Friday, November 09, 2012

Don't try to save me; I'll just argue.


I am wandering in my studio apartment--studio: the name breathes beauty, creativity, and airy space--picking up clutter.  It is everywhere, teetering on every horizontal surface, of which this space has too many.  One of them is the glossy upper surface of my closed laptop, and the tiny green light of its charger stabs at me: "Go, the way is clear"; and my resistance rises to meet the invitation.  I toy with the "why" of it, but it is illogical.  Logic's supercilious voice says "you will get paid, and you will feel better," but I am feeling better putting things away--a roll of tape and a tea towel and one dish out of many in the rack and then--yes, I will practice the hymns for Remembrance Day.  I approach the chair at the piano, and from its seat I put away some guitar books, and displace the songwriting binder to a new perch, which I first clear by tossing some empty electronica boxes in the direction of their kin.

The amp bangs to life, and the piano flickers through its boot cycle while my fingers hover on the smooth surface of the keys--no clutter here, just a bit of grime.  Another thing to take care of, before I share these keys on Sunday.  There is an old upright piano in the theatre, but I don't trust it.  I don't know if they even attempt to tune it.  Each year for November 11th, I haul my own keys there and perch the folding stand on the sloping floor in the side aisle, adjusting one leg longer than the other, getting the keys approximately level and ignoring the tilt of my own bottom on the tilted chair, the compensatory distortion of my spine.  I wonder, if I opened up the old piano and sank my fingers into those yielding slats of ivory, would my braced nerves receive the expected jolt of dissonance?  Or would my breath flow out in a wash of astonishing harmonious pleasure?

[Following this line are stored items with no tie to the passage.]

DFT results

crystal; space group; system; theory; result
Ba6Ag5; Immm; -; r²SCAN; bulk elastic modulus 22 GPa
ScCoRhGa; F-43m; -; r²SCAN; net magnetization 0.00 μB/atom
Cu2SiSe3; Cc; -; HSE06; formation enthalpy -0.42 eV atom⁻¹
Hf2BP; P6_3/mmc; (10-10)-oriented surface; r²SCAN; work function φ 4.65 eV
Sn2(CN2)3; R-3c; -; HSE06; "calculated lowest direct bandgap 2.63 eV; calculated band gap in the presence of spin-orbit coupling 2.63 eV"
CsAg2VSeS3; C2; -; r²SCAN+rVV10; formation enthalpy -0.79 eV atom⁻¹
Mg2RhSi; P6_3/mmc; -; r²SCAN; "ρ 4.47 g/cm3; decomposition energy (negative if stable) -24 meV/atom; E_coh per atom 3.97 eV atom⁻¹; Fermi-level density of states 0.19 per eV per atom"
KZr6Te2; I4/mmm; -; r²SCAN+rVV10; bulk elastic modulus 65 GPa
KMnZnAs2; I-4m2; -; r²SCAN; net magnetization 0.80 μB/atom
Be4SeS3; P63mc; P on S's site; the study of a defect (r²SCAN, against HSE06's band edges, with one trapped carrier's self-interaction removed); mid-gap defect formation energy in the most favourable chemical-potential limit 0.40 eV
Co2NiSi6; P-3m1; -; r²SCAN; formation enthalpy -0.42 eV atom⁻¹
LiBiNi30O32; P4/mmm; -; r²SCAN+U; formation enthalpy -1.22 eV atom⁻¹
CuHg2Be2GaTe6; P2221; interstitial H; r²SCAN+rVV10, against HSE06's band edges; "trap depth of the deepest defect level, relative to the nearest band edge 0.70 eV; donor ionisation energy (EC − ED) 0.78 eV; acceptor ionization energy 0.70 eV; defect formation energy of interstitial hydrogen in the +1 charge state for EF at the top of the valence band 1.21 eV"
SbAsTe3; P3c1; non-spin-polarized; r²SCAN+rVV10; "ρ 6.06 g/cm3; E_coh per atom 2.71 eV atom⁻¹"
Fe2NiSi3; P2_12_12_1; -; r²SCAN; "ρ 6.49 g/cm3; decomposition energy (negative if stable) 1 meV/atom; E_coh per atom 5.02 eV atom⁻¹; Fermi-level density of states 0.27 per eV per atom"
Au4Al3; I4/mmm; -; r²SCAN; "ρ 12.49 g/cm3; decomposition energy (negative if stable) 21 meV/atom; E_coh per atom 3.85 eV atom⁻¹; Fermi-level density of states 0.14 per eV per atom"
A-type Sm2O3; -; (0001)-oriented surface; r²SCAN; γ_surf 0.97 J/m2
MnNi3Sn2; P-3m1; (10-12)-oriented surface; r²SCAN; γ_surf 1.06 J/m2
RbCdBr3; Pnma; (101)-oriented surface; r²SCAN; γ_surf 0.22 J/m2
Fr2HgO2; I4/mmm; -; r²SCAN+rVV10; "ρ 7.75 g/cm3; decomposition energy (negative if stable) -231 meV/atom"
ZnInS2; P-3m1; -; r²SCAN+rVV10; bulk elastic modulus 65 GPa
Gd3Ir2Te; P2_1/m; -; a learned potential, on a structure that the potential relaxed and DFT didn't; "equilibrium volume V0 from ML force field relaxation only (no DFT relaxation) 24.02 A^3/atom; formation energy from a machine-learning potential on its own relaxed structure without DFT relaxation -1.040 eV atom⁻¹; ΔE_MLIP vs. competing phases (MLIP-relaxed, not DFT-relaxed) 12 meV/atom"
RbAlF4; P4/mbm; -; r²SCAN+rVV10; "ρ 3.89 g/cm3; decomposition energy (negative if stable) -28 meV/atom; E_coh per atom 5.05 eV atom⁻¹"
SrY2Al2Ge2Te3; Cm; (021)-oriented surface; r²SCAN+rVV10; γ_surf 0.76 J/m2
Sr5NiCu4; Cmcm; -; r²SCAN; "modulus of rigidity (G) 16 GPa; Young's modulus 41 GPa"
Ca3PbSe4; I4/mmm; -; r²SCAN+rVV10; net magnetization 0.00 μB/atom
Nb3V; Fm-3m; (331) surface; r²SCAN+rVV10; work function φ 4.15 eV
Ba3Ir2O9; R-3m; -; r²SCAN; "largest local moment 0.92 Bohr magnetons; saturation magnetic polarisation Js 0.00 T; E(lowest non-FM order) − E(FM) -139 meV per magnetic atom"
Pb2SiO5; C2/c; -; G0W0 with spin-orbit coupling; calculated bandgap 3.39 eV
ordered Hg0.75Cd0.25SnB2O6; R-3; -; r²SCAN+rVV10; CBM effective mass 0.46 m_e
BaSiBO4F; P2_1/c; -; r²SCAN; bulk elastic modulus 77 GPa
Ir5Sn7; I4mm; -; r²SCAN; formation enthalpy -0.27 eV atom⁻¹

The home screen appears, and I sink my fingers into the familiar resistance of the weighted keys, but the sound is faint.  The master slider is way down, and as I bring it back up, my right hand still holding a chord, the notes well up like the swell of an obedient choir.  I repeat the opening chord, move to the second, and the faint ache in my chest wells, floods, carries me.  "Let there be peace on earth."  There are more words, even that contentious phrase about "brothers," but I am in the music.  How many repeats?  It doesn't matter; I'll pencil a note in that day; for now I take them all, and then some, riding the swells of these sweet progressions again and again, each time feeling them anew.
Here comes my mind again, narrating, analysing: music turns my aches into sweetness, takes me back, no, lets the adult clutter fall away so that my okay-ness can surface, sail, and soar.  And my okay-ness smiles at my busy mind and leaves it behind.

But there is that buzz in the amp . . . just the one note? The low F?  No, it's there in that delightful accidental in the mid-range, too, turning its pleasant tension into something grating, turning the resolution into sheer relief that the buzz is gone.  The song has to start winning me all over again from that point.  I'm running my hand over the surfaces of the amp, repeating the trigger notes, searching for the spot where the buzz will stop under my hand, but it doesn't stop, and I go back to the song.  My mind is playing with the metaphor: things left untended, irritations growing into burdens that breed and multiply--but I'm tired, and I just want to play.  I tune out the buzz for a while, but the intimacy is ended.  I leave the piano turned on, untouched, while I carry a chair to the desk, flip open the laptop, and write.  I'm not getting paid.  I'm not feeling better.  I still don't know why.